§ **What the task asks**:
Starting at the line that holds "BaSnS$_2$ & P2$_1$/c, monoclinic", transcribe every line to the end of the data exactly; include no other lines.

§ **Supplied material**:
================
formula & space group & case & expt. & method & remark & result \\
\hline
BaSnS$_2$ & P2$_1$/c, monoclinic & geometry: r2SCAN-rVV10 & band gap 2.4 eV (monoclinic) & G0W0@HSE06 & - & computed minimum direct band gap 3.07 eV \\
NaBa$_2$Cu$_3$S$_5$ & C2/m, monoclinic & - & - & r2SCAN0 & - & lattice parameter a 16.565 Å; lattice parameter b 5.536 Å; length of lattice vector c 10.388 Å; interaxial angle β 98.49 deg \\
================
§ **Response**:
BaSnS$_2$ & P2$_1$/c, monoclinic & geometry: r2SCAN-rVV10 & band gap 2.4 eV (monoclinic) & G0W0@HSE06 & - & computed minimum direct band gap 3.07 eV \\
NaBa$_2$Cu$_3$S$_5$ & C2/m, monoclinic & - & - & r2SCAN0 & - & lattice parameter a 16.565 Å; lattice parameter b 5.536 Å; length of lattice vector c 10.388 Å; interaxial angle β 98.49 deg \\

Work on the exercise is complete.